WORK ORDER: List every company named in the passage on GPU plans below.

QUOTED PASSAGE:
•••••

To this end then, Nvidia’s Lovelace seems to be similar in its targets, and Kopite7Kimi has already given early details into the number of CUDA cores being over 70 percent greater for AD102 (thought to be Lovelace’s largest die) than GA102 (Ampere’s).
I have been hearing of improvements in cache, much higher clocks (thanks to 5nm) and other architectural improvements. Basically, any concerns Lovelace would be a small side-grade to Ampere seems unfounded, despite it not being originally planned, and the original goal of Nvidia had apparently been Ampere to Hopper (which is MCM).
I’d also covered in this same Nvidia video too that apparently, they were also very aware of Intel’s GPU plans, with Intel Xe reportedly “pretty good” at Ray Tracing (competitive to Nvidia). Though I’m also hearing another concern of their plans is Intel’s plans for solutions for the data center, using both their CPU and GPU silicon, combined with OneAPI. But this is outside the scope of this article and perhaps something I’ll touch on in the future.
Getting back to AMD then, RDNA 3 is apparently coming on rather well, and I was told that the release date of RDNA 3 is definitely not this year, much like Lovelace, so if you NEED a GPU this year then I am fairly certain you won’t find RDNA 3 launch this year.

•••••

SOURCE INFORMATION:
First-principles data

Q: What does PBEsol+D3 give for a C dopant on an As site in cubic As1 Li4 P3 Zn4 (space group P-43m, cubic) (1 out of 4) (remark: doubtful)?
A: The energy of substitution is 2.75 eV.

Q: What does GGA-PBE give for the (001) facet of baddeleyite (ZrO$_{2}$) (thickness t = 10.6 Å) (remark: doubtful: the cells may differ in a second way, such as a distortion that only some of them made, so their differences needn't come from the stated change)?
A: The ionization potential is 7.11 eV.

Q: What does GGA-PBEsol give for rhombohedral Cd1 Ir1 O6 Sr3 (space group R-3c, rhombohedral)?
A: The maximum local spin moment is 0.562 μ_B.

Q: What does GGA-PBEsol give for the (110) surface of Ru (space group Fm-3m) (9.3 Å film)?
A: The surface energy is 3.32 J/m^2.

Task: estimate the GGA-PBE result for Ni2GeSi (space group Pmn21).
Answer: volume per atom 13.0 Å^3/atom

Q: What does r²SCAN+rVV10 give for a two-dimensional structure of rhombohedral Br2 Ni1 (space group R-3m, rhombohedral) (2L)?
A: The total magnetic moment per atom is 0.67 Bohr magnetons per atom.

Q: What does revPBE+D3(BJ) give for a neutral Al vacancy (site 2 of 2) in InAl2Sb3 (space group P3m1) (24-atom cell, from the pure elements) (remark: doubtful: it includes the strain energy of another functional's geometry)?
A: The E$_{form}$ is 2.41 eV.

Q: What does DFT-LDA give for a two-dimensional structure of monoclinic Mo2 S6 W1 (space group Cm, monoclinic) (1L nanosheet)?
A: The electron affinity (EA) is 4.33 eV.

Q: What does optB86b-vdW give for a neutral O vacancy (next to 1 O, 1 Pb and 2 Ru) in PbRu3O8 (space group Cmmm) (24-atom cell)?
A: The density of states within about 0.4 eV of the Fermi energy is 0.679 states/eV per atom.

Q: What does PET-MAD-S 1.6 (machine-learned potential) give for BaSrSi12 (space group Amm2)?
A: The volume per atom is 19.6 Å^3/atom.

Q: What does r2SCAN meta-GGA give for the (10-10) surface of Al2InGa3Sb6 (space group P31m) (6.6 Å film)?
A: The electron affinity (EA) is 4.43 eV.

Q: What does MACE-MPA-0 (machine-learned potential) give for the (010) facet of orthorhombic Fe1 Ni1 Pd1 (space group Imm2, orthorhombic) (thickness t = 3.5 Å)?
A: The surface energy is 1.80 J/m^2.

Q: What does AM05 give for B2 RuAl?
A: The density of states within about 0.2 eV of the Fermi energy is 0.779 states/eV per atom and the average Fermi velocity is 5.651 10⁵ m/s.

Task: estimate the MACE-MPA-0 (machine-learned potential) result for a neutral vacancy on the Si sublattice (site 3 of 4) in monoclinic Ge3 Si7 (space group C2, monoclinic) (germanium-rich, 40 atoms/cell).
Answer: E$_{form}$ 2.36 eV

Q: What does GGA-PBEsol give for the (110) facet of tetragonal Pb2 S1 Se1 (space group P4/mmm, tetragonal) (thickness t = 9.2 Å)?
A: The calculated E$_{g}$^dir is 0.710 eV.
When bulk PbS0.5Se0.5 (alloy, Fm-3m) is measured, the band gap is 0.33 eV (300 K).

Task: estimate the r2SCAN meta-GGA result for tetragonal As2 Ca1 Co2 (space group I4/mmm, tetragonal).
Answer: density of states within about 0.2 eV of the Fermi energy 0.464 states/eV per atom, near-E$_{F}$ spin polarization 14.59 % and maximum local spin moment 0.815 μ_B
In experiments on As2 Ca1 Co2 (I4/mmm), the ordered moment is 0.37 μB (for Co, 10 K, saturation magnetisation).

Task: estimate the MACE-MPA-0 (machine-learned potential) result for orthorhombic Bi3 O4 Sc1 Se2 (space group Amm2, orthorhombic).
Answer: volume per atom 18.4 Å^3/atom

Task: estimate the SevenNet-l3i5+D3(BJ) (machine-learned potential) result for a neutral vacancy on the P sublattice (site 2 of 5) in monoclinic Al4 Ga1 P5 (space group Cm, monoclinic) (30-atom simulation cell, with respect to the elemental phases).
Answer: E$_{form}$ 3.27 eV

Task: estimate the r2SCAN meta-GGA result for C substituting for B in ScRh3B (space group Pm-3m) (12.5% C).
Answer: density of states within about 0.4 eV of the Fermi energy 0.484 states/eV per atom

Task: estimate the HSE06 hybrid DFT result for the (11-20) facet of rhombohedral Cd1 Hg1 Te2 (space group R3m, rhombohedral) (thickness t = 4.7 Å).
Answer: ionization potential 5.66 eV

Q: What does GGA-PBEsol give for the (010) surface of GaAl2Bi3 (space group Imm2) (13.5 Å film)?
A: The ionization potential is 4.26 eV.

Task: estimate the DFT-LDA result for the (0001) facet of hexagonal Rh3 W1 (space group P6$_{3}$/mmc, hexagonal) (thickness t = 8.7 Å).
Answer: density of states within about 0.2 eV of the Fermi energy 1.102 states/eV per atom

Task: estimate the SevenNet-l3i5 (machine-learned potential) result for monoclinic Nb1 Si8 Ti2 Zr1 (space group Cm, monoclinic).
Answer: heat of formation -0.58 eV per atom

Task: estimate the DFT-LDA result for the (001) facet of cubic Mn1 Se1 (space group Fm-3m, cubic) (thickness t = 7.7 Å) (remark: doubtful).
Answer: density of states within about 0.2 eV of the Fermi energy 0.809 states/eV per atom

•••••

ANSWER TO THIS TASK: Nvidia, Intel and AMD.